On this day in history, U.S. President Franklin Delano Roosevelt, in his eloquent and forceful State of the Union address, insisted:
In the future days, which we seek to make secure, we look forward to a world founded upon four essential human freedoms.
The first is freedom of speech and expression—everywhere in the world.
The second is freedom of every person to worship God in his own way—everywhere in the world.
The third is freedom from want—which, translated into world terms, means economic understandings which will secure to every nation a healthy peacetime life for its inhabitants—everywhere in the world.

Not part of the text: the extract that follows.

Computed values

We ran DFT-PBEsol on SrZrO3 (Pnma) (-1% biaxial strain in the (001) plane) and found that its static dielectric constant is 35.2. Measurements on unstrained SrZrO3 (orthorhombic perovskite, Pnma) find a static permittivity of 32 (300 K, parallel-plate capacitance). We ran DFT-HSE06 on ScZr3Ga2 (P-4m2) and found that its calculated band gap is 0.00 eV. We ran DFT-PBEsol on half-Heusler lithium zinc arsenide (F-43m, No. 216) and found that its calculated band gap is 0.68 eV. In the lab, LiZnAs (F-43m) shows a band gap of 1.5 eV (direct). When NaKCsSb (P-3m1, No. 164) ([11-20] axis strained uniaxially by -3%) is calculated with DFT-PBEsol, the lowest optical phonon at the zone centre (negative if imaginary) is 35.38 cm⁻¹. We ran DFT-r2SCAN on B₃Al₄P₃As₄ (R3m, No. 160) and found that its volume is 18.0 Å³/atom. When Mo₄NbW (P-3m1, No. 164) is calculated with DFT-r2SCAN, the density is 11.41 g/cm³, the mean distance to the nearest neighbour is 2.737 Å, the lattice constant a is 4.492 Å, the lattice constant c is 5.499 Å and the mean distance from the W site to its 8 nearest neighbours is 2.751 Å. We ran MACE-MPA-0 (machine-learned potential) on CuNiTe (P4/nmm, No. 129) (remark: without LO-TO splitting) and found that its highest zone-center phonon frequency is 154 cm-1. When β-Cu2HgI4 (I-42m) is calculated with GFN1-xTB (tight binding), the calculated band gap is 2.87 eV. In the lab, Cu2HgI4 (I-42m) shows a band gap of 1.96 eV (film, optical measurement). When LiC₂N₃ (Cmcm, No. 63) is calculated with SOGGA, the mean electronic relative permittivity is 3.067 and the long-wavelength refractive index (mean over directions) is 1.751. When Ga₂In₂AsSb₃ (Pmm2, No. 25) (-2% equibiaxial strain in (100)) is calculated with DFT-r2SCAN, the longest distance from Ga to its first shell of neighbours is 2.659 Å and the strain normal to the (100) plane is 1.569 %. When YSc2InN4 (Pmmm) (+0.75% biaxial strain in the (010) plane) is calculated with DFT-HSE06, the calculated smallest direct gap is 1.784 eV. We ran DFT-HSE06 on Ga₅BN₆ (P3m1, No. 156) and found that its calculated smallest direct gap is 3.320 eV and its hole mass (harmonic mean over directions) is 0.521 m_e. When NiPtCo₄ (P6/mmm, No. 191) (P = 6 GPa) is calculated with DFT-PBEsol, the lowest optical phonon at the zone centre (negative if imaginary) is 52.08 cm⁻¹. When AgZr6Sn (P-6m2) is calculated with DFT-r2SCAN, the calculated band gap is 0.00 eV. We ran r2SCAN+D3(BJ)-ATM on TaInTe₄ (P2/c, No. 13) and found that its volume is 30.9 Å³/atom. When Ga₃BN₃P (P3m1, No. 156) is calculated with DFT-r2SCAN, the lowest optical phonon at the zone centre (negative if imaginary) is 102.8 cm⁻¹. We ran optPBE-vdW on LaRuBN (P4/nmm) and found that its density of states within about 0.2 eV of the Fermi level is 0.454 states/eV per atom. When LaSi₂Al₂ (I4/mmm, No. 139) is calculated with HISS, the density of states within about 0.2 eV of the Fermi level is 0.409 states/eV per atom. We ran SevenNet-l3i5+D3(BJ) (machine-learned potential) on Sc4Se3SCl4 (Fmm2) (remark: without LO-TO splitting) and found that its highest zone-center phonon frequency is 312 cm-1. We ran r2SCAN+SOC on dimolybdenum nitride (Pmmn, No. 59) and found that its formation energy is -0.36 eV/atom. Measurements on Mo2N (phase not stated) find a formation enthalpy of -19.5 kcal/mol, or -0.2819 eV/atom (298 K). When ZnBa₂Te₂F₂ (P-4m2, No. 115) (+2.25% shear deformation between [001] and [100]) is calculated with HISS, the calculated band gap is 2.70 eV. When CdMn₄Nb (F-43m, No. 216) is calculated with DFT-HSE06, the net magnetic moment is 2.19 μB/atom. When SiC (P42/mnm) (-2% uniaxial strain along [100]) is calculated with r2SCAN+D4, the volume is 10.5 Å³/atom. Experimentally, unstrained SiC (R3m) has a volume of 10.33 Å³/atom (diffraction). We ran HSE06+D3(BJ) on antimony selenide bromide (P6₃mc, No. 186) (in the unit cell of SbSeCl) and found that its calculated smallest direct gap is 1.089 eV.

The fourth is freedom from fear—which, translated into world terms, means a world-wide reduction of armaments to such a point and in such a thorough fashion that no nation will be in a position to commit an act of physical aggression against any neighbor—anywhere in the world.”
Of course, in spite of Roosevelt’s insistence in a 1942 radio address that the Four Freedoms embodied the “rights of men of every creed and every race, wherever they live,” he didn’t actually seem to mean American blacks or Americans of Asian descent.
The “Four Freedoms” were adopted by the UN in 1948 as part of the “Universal Declaration of Human Rights”. The Declaration was drafted by a committee chaired by Mrs. Eleanor Roosevelt, widow of the dead president. While not legally binding, many countries have incorporated the provisions of these declarations into their laws and constitutions.